The O's ace offered his thoughts on the rash of early-season injuries.
Baltimore Orioles pitcher Corbin Burnes
Baltimore Orioles pitcher Corbin Burnes / G Fiume/GettyImages

The Baltimore Orioles got an A-plus effort from their frontline starter on Tuesday. Corbin Burnes dispatched of the Boston Red Sox in ace-like fashion, going seven innings, walking two batters while striking out six, and only allowing one run courtesy of Tyler O'Neill's league-leading sixth home run.

What O's fans are seeing from Burnes is exactly what every team wants in their No. 1 starter. Burnes has been utterly dominant and incredibly pitch efficient. The right-hander needed just 90 pitches to get through the seven innings he threw on Tuesday.

But while Burnes' performance on the mound was outstanding, the former Cy Young Award-winner did offer up some controversial comments during his postgame interview. Pitcher injuries have been a major topic of discussion during the first few weeks of the 2024 season, and Burnes gave his take on why the injuries have become so prevalent.

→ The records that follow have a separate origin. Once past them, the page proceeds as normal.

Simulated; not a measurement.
{"formula": "Ca2Au3Zn4Ga", "space_group": "P-4m2", "property": "orbital make-up of the electronic states", "method": {"name": "r²SCAN, with Löwdin's projections of the states", "program": "our DFT code", "known_error": "In our tests on 61 crystals, our DFT code and VASP agreed within 0.05 eV on a centre and 1 point on a share nine times in ten, but another choice of orbitals often changes a share by 10 to 60% of itself, and typically moves a centre by 0.1 eV, or by 0.3 for an early metal's d and 0.7 for a metal's p."}, "notes": ["Our DFT code projects the states on free atoms' orbitals, made orthogonal by Löwdin's method, and our own script averages over energy, so counts and shares are approximate.", "A shell's centre is the mean energy of the middle 80% of its filled states, over all its element's atoms, and its marks are the means around their 10% and 90% points. Its count includes its share of the bonds, so a formally empty shell has one too.", "In our tests against measurement (in arXiv:1505.05245 and arXiv:2007.11150), r²SCAN put the d states of Zn and Cd 1.6 to 3.2 eV too high.", "Energies are from the Fermi level, and states are counted down to −12 eV, or −17 for Zn 3d, Ga 4s and Ga 4p. A shell may have gaps between its marks, so its centre is a mean and needn't be a level. Weight in a distant band can pull a mark far out, and the centre too.", "Densities of states are of both spins, and are converged to about 5%, except beside narrow peaks and in dips. Those at the Fermi level are averaged over about 0.1 eV, so beside a steep edge they take in its tail.", "The empty d shell of Ca is projected on for the shares, and not for the counts.", "The d shell of Ca is wide enough to take in part of the neighbours' states, so its weight at the Fermi level can be too high.", "These states are calculated without spin–orbit coupling, which would split Au 5d."], "caution": "Some of these results are doubtful; see the notes after them.", "values": {"filled_shells": {"Au 5d": {"electrons_per_atom": 9.8, "centre_eV": -5.01, "lower_mark_eV": -6.6, "upper_mark_eV": -4.1}, "Zn 3d": {"electrons_per_atom": 10.0, "centre_eV": -7.58, "lower_mark_eV": -7.9, "upper_mark_eV": -6.7}, "Ga 4s": {"electrons_per_atom": 1.6, "centre_eV": -6.22, "lower_mark_eV": -9.2, "upper_mark_eV": -1.8}, "Ga 4p": {"electrons_per_atom": 3.2, "centre_eV": -2.88, "lower_mark_eV": -7.0, "upper_mark_eV": -0.4}}, "states_at_the_fermi_level_per_eV_per_atom": 0.44, "mean_states_per_eV_per_atom_in_ranges_from_the_fermi_level": {"−1.5 to 0 eV": 0.35, "−0.3 to 0 eV": 0.39, "0 to 0.3 eV": 0.41, "0 to 1.5 eV": 0.4}, "shares_at_the_fermi_level_percent": {"Ca 3d": 26, "Ga 4p": 15, "Au 5d": 5, "Ga 4s": 1, "Zn 3d": 1, "the rest": 53}, "states_at_the_fermi_level_per_eV_per_atom_of_its_element": {"Ca 3d": 0.57, "Au 5d": 0.074, "Zn 3d": 0.008, "Ga 4s": 0.059, "Ga 4p": 0.65}}, "structure": {"cell": {"a": 4.192, "c": 11.17}, "sites": [["Ca", "2g", 0, 0.5, 0.2465], ["Au", "1a", 0, 0, 0], ["Au", "2g", 0, 0.5, 0.6394], ["Zn", "1c", 0.5, 0.5, 0.5], ["Zn", "1d", 0, 0, 0.5], ["Zn", "2g", 0, 0.5, 0.865], ["Ga", "1b", 0.5, 0.5, 0]], "relaxed_in": "r²SCAN", "starting_structure": "a calculated one from the Alexandria database"}, "ground_state": {"method": "r²SCAN", "program": "our DFT code", "energy_above_hull_meV_per_atom": 41, "magnetic_order": "none"}, "notes_on_the_results": {"notes": ["Within 1.5 eV of the Fermi level the density of states, per eV and atom and averaged over about 0.1 eV, is highest (0.45) at +0.90 eV. Within 1.5 eV of the Fermi level it is lowest (0.32) at −0.75 eV.", "The rest of the states lies in shells that aren't named, such as most elements' outer s, or in no orbital, as between the atoms. At the Fermi level it is so large that the named shells are a poor description. Most metals' empty p shells aren't projected on, so their neighbours' counts and shares take in part of that weight."]}, "run_times": {"this_property": ["Our DFT code, r²SCAN single point with density of states, 2 runs (10 atoms, 324 k-points, 1,536-point k-mesh for the density of states): 35 to 43 s each on 16 vCPUs (AMD EPYC).", "Of these, the runs added for the analysis of the shells (methods run: r²SCAN) used 11 vCPU-minutes.", "Of these, the runs added for the analysis of the Fermi level (methods run: r²SCAN) used 9.3 vCPU-minutes.", "A calculation may also rest on runs that weren't added for it."]}}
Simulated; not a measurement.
{"material": "amorphous Ge₃₀Ga₁₅Se₅₅", "nominal_atomic_percent": {"Ga": 15.0, "Ge": 30.0, "Se": 55.0}, "how_its_cells_were_made": "A learned potential (a NEP) cooled 6 melts of about 100 atoms (starting temperature 1200 K) at 0.7 K/ps, under 0.3 GPa, and another, PET-MAD, annealed them. VASP, in r²SCAN+rVV10 without spin, then relaxed each glass's atoms and volume at 0 K. The melts were cooled under a load, which was chosen to bring six trial glasses near their measured densities. So fast a quench leaves more disorder than a real glass has, and the composition may really crystallise or unmix.", "cells": 6, "density": {"method": "The volume that VASP's r²SCAN+rVV10 gave after the learned potential's quench.", "known_error": "It was about 4% under the measured density in 32 chalcogenide glasses and films.", "g_per_cm3": 4.67}, "thermal_conductivity": {"method": "Calculated by the harmonic theory of Allen and Feldman, in r²SCAN+rVV10 without spin, by our plane-wave PAW DFT code. That relaxed each cell's atoms again at its volume, to 0.003 eV/Å, and found its force constants by perturbation theory, at 420 eV and Γ. They were interpolated to 4×4×4 wavevectors, with the long-ranged forces of the Born charges. A mode's diffusivity sums its couplings to the others by the heat flux, and we gave that sum's delta function a Gaussian's standard deviation of 0.41 to 0.47 meV, which is four spacings of the lower half of the modes. The modes have Bose–Einstein statistics, and the structure is frozen at every temperature. Anharmonicity, the long free paths of sound waves, any electrons' heat and a film's interfaces are left out.", "known_error": "It usually reads low, and it failed its check on changes. For about 35 chalcogenide glasses and films at room temperature, it gave a median of about 0.75 of the measured value, and 0.6 to 1.15 for eight in ten. Most bulk selenides read about 0.7, as did Ge₂Sb₂Te₅, the best-measured film, while one laboratory's films and two Te-rich glasses mostly read high. It followed the changes among bulk Ge–Ga–Se glasses, but among like tellurides it did worse than assuming none. Other temperatures are unchecked, and many such glasses soften or crystallise below 600 K.", "numerical_tests": "In tests on about ten chalcogenide cells, another k-point moved the value at 300 K by up to 4%, and the recommended 500 eV by about 1% at most. Leaving out the Born charges' forces lowered it by 2 to 6%. VASP's force constants, with our own sum, gave 7% more in one cell. Twice the atoms moved GeSe₂'s by −1 ± 3%.", "at_300_k_w_per_m_k": 0.201, "its_standard_error_over_the_cells": 0.003, "by_cell_at_300_k_w_per_m_k": {"1": 0.193, "2": 0.204, "3": 0.211, "4": 0.192, "5": 0.203, "6": 0.202}, "thermal_diffusivity_at_300_k_mm2_per_s": 0.137, "by_temperature_w_per_m_k": {"100 K": 0.174, "150 K": 0.189, "200 K": 0.196, "250 K": 0.199, "300 K": 0.201, "400 K": 0.203, "500 K": 0.204, "600 K": 0.204}}, "minimum_thermal_conductivity": {"method": "Cahill and Pohl's formula, for comparison, with the speeds of sound from Voigt's averages of VASP's r²SCAN+rVV10 elastic constants. For those a learned potential proposed how the ions follow a strain.", "known_error": "It reads high. For about 35 chalcogenides, the value at 300 K was a median 1.3 times the measured one, and 1.1 to 2.1 for eight in ten. Such cells' Young's moduli average about 14% under the measured ones, so the speeds are probably a little low.", "longitudinal_and_transverse_speeds_km_per_s": [2.78, 1.55], "at_300_k_w_per_m_k": 0.36, "at_high_temperature_w_per_m_k": 0.36}, "thermodynamics": {"method": "Our harmonic sums over the same r²SCAN+rVV10 modes of our DFT code, at constant volume.", "known_error": "They weren't checked against measurements. They leave out anharmonicity, expansion, the glass transition and the configurational entropy.", "heat_capacity_j_per_g_k": {"100 K": 0.227, "150 K": 0.273, "200 K": 0.295, "250 K": 0.306, "300 K": 0.313, "400 K": 0.32, "500 K": 0.323, "600 K": 0.325}, "vibrational_entropy_at_300_k_j_per_k_and_mole_of_atoms": 39.3, "zero_point_energy_mev_per_atom": 27.1}, "vibrations": {"method": "Our sums over the same harmonic r²SCAN+rVV10 modes and Allen–Feldman diffusivities of our DFT code, with the cells pooled. A participation ratio is 1 where all atoms share a mode's energy equally.", "known_error": "They weren't checked against measurements. In four cells of various glasses, VASP's wavenumbers agreed within about 5 cm⁻¹ (root mean square). So small a cell describes the lowest band poorly, and overstates a localised mode's participation ratio.", "columns": ["per cent of the modes", "their mean diffusivity in mm²/s", "per cent of the conductivity at 300 K", "their mean participation ratio at Γ", "per cent of the infrared intensity at Γ, by the Born charges of every cell"], "by_wavenumber_per_cm": {"0 to 20": [1.2, 0.706, 6.4, 0.27, 0.2], "20 to 40": [5.8, 0.375, 16.7, 0.46, 0.8], "40 to 60": [8.9, 0.267, 18.2, 0.48, 1.7], "60 to 80": [11.2, 0.204, 17.3, 0.5, 3.4], "80 to 100": [10.9, 0.164, 13.5, 0.49, 3.9], "100 to 120": [8.2, 0.125, 7.7, 0.45, 4.1], "120 to 140": [5.1, 0.077, 2.9, 0.31, 4.9], "140 to 160": [4.7, 0.053, 1.8, 0.19, 7.9], "160 to 180": [6.7, 0.059, 2.9, 0.25, 10.2], "180 to 200": [7.8, 0.056, 3.1, 0.27, 11.1], "200 to 220": [6.6, 0.052, 2.4, 0.25, 13.5], "220 to 240": [6.6, 0.059, 2.7, 0.22, 14.4], "240 to 260": [6.0, 0.054, 2.2, 0.2, 9.6], "260 to 280": [5.1, 0.04, 1.4, 0.15, 7.4], "280 to 300": [3.9, 0.023, 0.6, 0.09, 5.0], "300 to 320": [1.1, 0.008, 0.1, 0.04, 1.6], "320 to 340": [0.1, 0.003, 0.0, 0.03, 0.2]}}, "dielectric_response": {"method": "Perturbation theory in r²SCAN+rVV10 by our DFT code, on one shifted k-point, with the ions' part from the harmonic modes at Γ. One soft mode can dominate that part in a cell, so these are medians over every cell.", "known_error": "These weren't checked against measurements, and defect levels in a quenched cell's gap can inflate them. In 99 chalcogenide cells the electronic constant was a median 6% above that of a method in VASP, and the static one 9%. In cells 2, 3, 4, 5 and 6, the program warned that the k-points may be too few for this response.", "electronic_dielectric_constant": 8.86, "static_dielectric_constant": 17.1, "mean_born_charges_e": {"Ga": 2.51, "Ge": 2.14, "Se": -1.84}}, "run_times": ["r²SCAN+rVV10 relaxation, perturbation theory with a field and Allen–Feldman sums in our DFT code, 6 runs (96 to 104 atoms): 2,586 to 3,850 s each on 16 vCPUs (AMD EPYC)."]}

[0.25, 6.23, 32.76], [2.51, 5.24, 32.24], [5.56, 5.12, 31.35], [0.26, 4.28, 31.2], [7.49, 6.54, 30.38], [1.64, 4.36, 44.45], [5.3, 3.81, 43.92], [3.75, 11.32, 43.5], [3.06, 2.69, 42.74], [5.39, 1.81, 42.11], [4.62, 4.57, 41.41], [3.1, 0.77, 41.06], [2.34, 3.5, 40.13], [4.65, 2.64, 39.78], [3.91, 11.11, 38.9], [2.4, 1.65, 38.54], [5.45, 1.61, 37.64], [3.91, 3.48, 37.31], [3.16, 0.59, 36.4], [1.66, 2.53, 36.04], [4.71, 2.45, 35.15], [3.21, 4.42, 34.84], [2.49, 1.45, 33.89], [4.75, 0.51, 33.51], [4.03, 3.34, 32.89], [6.28, 2.39, 32.2], [1.76, 2.42, 31.32], [4.03, 1.33, 31.11], [3.84, 3.58, 30.6], [1.64, 10.06, 44.45], [5.3, 9.51, 43.92], [3.75, 5.62, 43.5], [3.06, 8.39, 42.74], [5.39, 7.5, 42.11], [4.62, 10.27, 41.41], [3.1, 6.47, 41.06], [2.34, 9.2, 40.13], [4.65, 8.34, 39.78], [3.91, 5.41, 38.9], [2.4, 7.35, 38.54], [5.45, 7.3, 37.64], [3.91, 9.18, 37.31], [3.16, 6.28, 36.4], [1.66, 8.23, 36.04], [4.71, 8.15, 35.13], [3.21, 10.12, 34.8], [2.5, 7.17, 33.88], [4.74, 6.2, 33.52], [4.0, 9.03, 32.76], [6.28, 8.11, 32.22], [1.77, 7.99, 31.26], [4.07, 7.0, 31.09], [3.93, 9.28, 30.39]], "largest_force_eV_per_A": 0.045}, "notes_on_the_results": {"warnings": ["r²SCAN all but closes SnO's gap, so its edges are less sure.", "The Fermi level has reached r²SCAN's own conduction band, whose carriers hold it back, so the barriers are less sure. The edges are read just behind the relaxed atoms.", "A negative barrier's size isn't reliable, since the edges were corrected after the charge had settled, and the k-mesh misses the band's extremum. It means that there is little or no barrier, and that the other is about the gap."]}, "run_times": ["structure search with the learned potential PET-MAD and D3 (216 atoms): 560 s on 16 vCPUs (AMD EPYC).", "r²SCAN+rVV10 potentials and edges of a bulk crystal in our DFT code (4 atoms): 7 s on 16 vCPUs (Intel Xeon).", "HSE06 band edges of a bulk crystal in our DFT code (4 atoms): 8 s on 16 vCPUs (AMD EPYC).", "r²SCAN+rVV10 relaxation of a slab in our DFT code, 3 runs (96 to 216 atoms): 70 to 583 s each on 16 vCPUs (AMD EPYC, Intel Xeon).", "r²SCAN+rVV10 single point of a slab in our DFT code (216 atoms): 512 s on 60 vCPUs (AMD EPYC).", "r²SCAN+rVV10 single point of a slab in our DFT code, 2 runs (96 to 120 atoms): 49 to 279 s each on 16 vCPUs (Intel Xeon)."]}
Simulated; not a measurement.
{"material": "TaCo₂Ga on 4H-SiC(0001)", "family": "contacts to silicon carbide", "design": {"semiconductor": "4H-SiC", "face": "(0001)", "contact": "TaCo2Ga"}, "name": "TaCo₂Ga on 4H-SiC(0001)", "semiconductor": "4H-SiC", "semiconductor_face": "(0001)", "contact": "TaCo2Ga", "contact_structure": "relaxed from COD 1524886", "contact_space_group": "Fm-3m", "spin": "parallel moments", "terminating_element": null, "segregated_element": null, "method": "Periodic cells of alternating semiconductor and contact, each with two interfaces and its own orientation of the contact, which takes the strain. The learned potential PET-MAD chose each cell's endings and arrangement. Our DFT code then relaxed all but the semiconductor's middle in r²SCAN (PAW, 480 eV). A barrier joins r²SCAN's Fermi level to the bulk's HSE06 band edges through the electrostatic potential in that middle, with spin–orbit coupling in the valence edge. It is the named face's, and the interface energy is the mean of that face's and the opposite one's. The interface energy is against the bulk semiconductor and the strained contact, whose strain energy is the learned potential's, at the chemical potentials given, which are in the middle of any range that is left free, and against the pure element for any added atoms. That with no reservoir has each cell at the potentials that favour it least, of those that the two crystals allow. A relaxation has settled once its forces are under 0.12 eV/Å and the next step promises under 0.03 eV, or once they are under 0.35 eV/Å and two steps have gained under 0.03 eV.", "check_against_measurements": {"summary": "This method failed its comparison with measurements on such contacts. Against 8 published barriers of cleanly laid or reacted contacts on bare 6H-SiC, it was 0.39 eV off (root mean square), and 0.18 eV too high on average. Seven more, on oxygen-covered 3C-SiC, were 0.71 eV too low. Over all 15, the difference between two contacts was 0.51 eV off, which is worse than the 0.41 eV of predicting none, and had the right sign in only 12 of 23 pairs that differ by 0.2 eV or more. Most compounds, and interface energies, are unchecked. The calculated gaps are 0.11 to 0.14 eV under the measured ones in Hara's thesis (Kyoto University). So these values are this method's, and aren't known to be a real contact's.", "properties": {}}, "notes": ["with one cell, the barrier is that of the arrangement found, and another search could give a different one", "on this polar face the barrier is rough, as the potential's slope in the semiconductor's middle is followed in a straight line to the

Orioles' Corbin Burnes is latest star pitcher to put MLB on blast over pitcher injuries

"MLB's going to tell you it's not pitch clock related," Burnes said. "I would argue that injuries, long-term injuries, are up the last two years, and the rate we're having injuries this year is something like we've never seen before. So, there's a problem. It's got to be fixed."

Burnes isn't entirely wrong. The rate at which pitchers are landing on the injured list is rather alarming. Already this season, players like Framber Valdez (Houston Astros), Shane Bieber (Cleveland Guardians), Gerrit Cole (New York Yankees), and Spencer Strider (Atlanta Braves) have hit the IL with various elbow ailments.

Burnes' comments are in line with what the Major League Baseball Player's Association released last week. The MLBPA cited changes the league made to the pitch clock and the health impacts of reduced recovery time.

While Burnes has a point, and MLB's insistence to reduce the game times to a tight two-hour and thirty-minute blitz is crazy, more and more former pitchers have started to speak. Most of those players are citing the fact that players are throwing harder than ever and giving maximum effort on every pitch as the biggest contributing factor when it comes to arm injuries.

No matter what side of the aisle you come down on, Burnes is right about one thing; it needs to be fixed. The league didn't do themselves any favors by adjusting the pitch clock after it's inaugural season, but that doesn't seem to be the only cause for the plethora of pitcher injuries MLB has incurred so far this season.